**Problem statement**
According to the company report below, until what date does the Company believe its cash balance can sustain corporate operations?

------ Excerpt

This report contains forward-looking statements within the meaning of Section
27A of the Securities Act of 1933 and Section 21E of the Securities Exchange Act
of 1934. Actual results could differ materially from those projected in the
forward-looking statements as a result of the risk factors set forth in this
report, the Company's Annual Report on Form 10-KSB and other reports and
documents that the Company files with the Securities and Exchange Commission.
The Company maintains a cash balance that it believes is sufficient to sustain
corporate operations until December 31, 2001. The losses through the quarter
ended September 30, 2000 were due to operating expenses of the Company.
Continued sales of the Company's equity and debt securities have allowed the
Company to maintain a positive cash flow balance.
The Company completed final testing of its initial product called myIVAN(TM)
during its third quarter. This product, is now available at no charge for
direct download from the Company's website, http://www.myivan.com, as well as by
mail order directed to the Company.
During the next twelve months, Management's business plan is for the Company to
take the following steps to further develop and market its products: during the
fourth quarter of 2000, the Company plans to begin a nationwide advertising
campaign to create public awareness and branding of its myIVAN(TM) online
products. This campaign is expected to continue through the fourth quarter of
2001. The Company has recently developed an upgrade product that adds additional
features and capabilities to the initial free myIVAN(TM) product. Further
development and marketing of this upgraded product will continue through 2001.
The Company is continuing localization efforts of its product for the following
languages: UK English, Spanish, German, French and Italian. Development of these
additional language versions began in the third quarter 2000 and is expected to
continue into 2001. The Company anticipates releasing the initial localized
product, UK English, in the first quarter 2001. The Company will work on the
development of one language version at a time, with continued marketing of
released language versions.

------------
------ Raw data

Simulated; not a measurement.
{"formula": "AgCoScF6", "space_group": "P-31c", "property": "orbital make-up of the electronic states", "method": {"name": "r²SCAN+U (U = 2.3 eV on Co), with Löwdin's projections of the states", "program": "our DFT code", "known_error": "In our tests on eleven compounds of Cr to Ni, VASP's U, which acts on other orbitals than our DFT code's, gave the d states 1 to 9 points more of the valence edge, in one made the lowest empty state another band's, and moved the d states' centre up by up to 0.4 eV and the anion's p down by up to 0.6 in the five where those were compared, while another choice of orbitals often changes a share by 10 to 60% of itself."}, "notes": ["Our DFT code projects the states on free atoms' orbitals, made orthogonal by Löwdin's method, and our own script averages over energy, so counts and shares are approximate.", "A shell's centre is the mean energy of the middle 80% of its filled states, over all its element's atoms, and its marks are the means around their 10% and 90% points. Its count includes its share of the bonds, so a formally empty shell has one too.", "What a shell has below the lowest energy that is counted, as in the 2s bands of N, O and F, is left out, so its count can be short.", "Energies are from the valence-band top, and states are counted down to −12 eV. A shell may have gaps between its marks, so its centre is a mean and needn't be a level. Weight in a distant band can pull a mark far out, and the centre too.", "The U lowers the filled states of the shell that it acts on and raises the empty ones, so these figures depend on its size.", "The shares of the highest filled and the lowest empty state are means over any states that are degenerate with them. Those within 0.3 eV can differ, since a flatter band nearby can outweigh that state.", "The rest of the states lies in shells that aren't named, such as most elements' outer s, or in no orbital, as between the atoms. At the lowest empty state it is so large that the named shells are a poor description. Most metals' empty p shells aren't projected on, so their neighbours' counts and shares take in part of that weight.", "The d shell of Sc is wide enough to take in part of the neighbours' states, so its weight in the filled states can be too high.", "The remaining notes are on the crystal's structure and ground state.", "In our tests on five chlorides and bromides, the gap in r²SCAN with a U was up to 1.5 eV too narrow. We have tested no fluoride, whose gap may be several eV too narrow.", "r²SCAN+U can choose the wrong magnetic order, or give one to a crystal that really has none."], "caution": "The crystal's structure or ground state is in some doubt; see the notes after the results.", "values": {"filled_shells": {"Ag 4d": {"electrons_per_atom": 10.0, "centre_eV": -0.64, "lower_mark_eV": -1.8, "upper_mark_eV": -0.1}, "Co 3d": {"electrons_per_atom": 7.1, "centre_eV": -2.7, "lower_mark_eV": -5.8, "upper_mark_eV": -0.7}, "Sc 3d": {"electrons_per_atom": 1.0, "centre_eV": -5.0, "lower_mark_eV": -5.9, "upper_mark_eV": -3.2}, "F 2p": {"electrons_per_atom": 5.7, "centre_eV": -4.38, "lower_mark_eV": -5.7, "upper_mark_eV": -3.0}}, "shares_within_0.3_eV_of_the_valence_band_top_percent": {"Ag 4d": 81, "F 2p": 13, "Co 3d": 5, "Sc 3d": 1, "the rest": 1}, "shares_within_0.3_eV_of_the_conduction_band_bottom_percent": {"Co 3d": 92, "F 2p": 3, "Sc 3d": 2, "the rest": 4}, "shares_of_the_highest_filled_state_percent": {"Ag 4d": 69, "F 2p": 17, "Co 3d": 13, "the rest": 1}, "shares_of_the_lowest_empty_state_percent": {"F 2p": 1, "Sc 3d": 1, "the rest": 98}, "other_spins_edge_below_the_valence_band_top_eV": 0.06, "other_spins_edge_above_the_conduction_band_bottom_eV": 0.12, "top_and_bottom_have_opposite_spins": true}, "structure": {"cell": {"a": 5.462, "c": 10.009}, "sites": [["Ag", "2b", 0, 0, 0], ["Co", "2c", "1/3", "2/3", 0.25], ["Sc", "2d", "2/3", "1/3", 0.25], ["F", "12i", 0.0033, 0.3685, 0.6434]], "relaxed_in": "r²SCAN+U (U = 2.3 eV on Co)", "starting_structure": "a calculated one from the Alexandria database"}, "ground_state": {"method": "r²SCAN+U", "program": "our DFT code", "energy_above_hull_meV_per_atom": 54, "magnetic_order": "ferromagnetic", "kind_of_order_is_decided_in_this_method": false}, "notes_on_the_results": {"notes": ["The remaining notes are on the crystal's structure and ground state.", "The magnetic order is undecided, since the lowest states are too close to rank with confidence.", "The gap depends on the order: in r²SCAN+U and on the same k-points, another state, with opposed spins and no net moment, has a gap that is 0.09 eV wider.", "The electrons with a U may settle in several states, and this is the lowest that a search found in this cell."]}, "run_times": {"this_property": ["Our DFT code, r²SCAN+U single point with density of states (18 atoms, 108 k-points, 864-point k-mesh for the density of states, spin-polarised): 72 s on 16 vCPUs (Intel Xeon)."]}}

------------

**Expected answer**
Until December 31, 2001.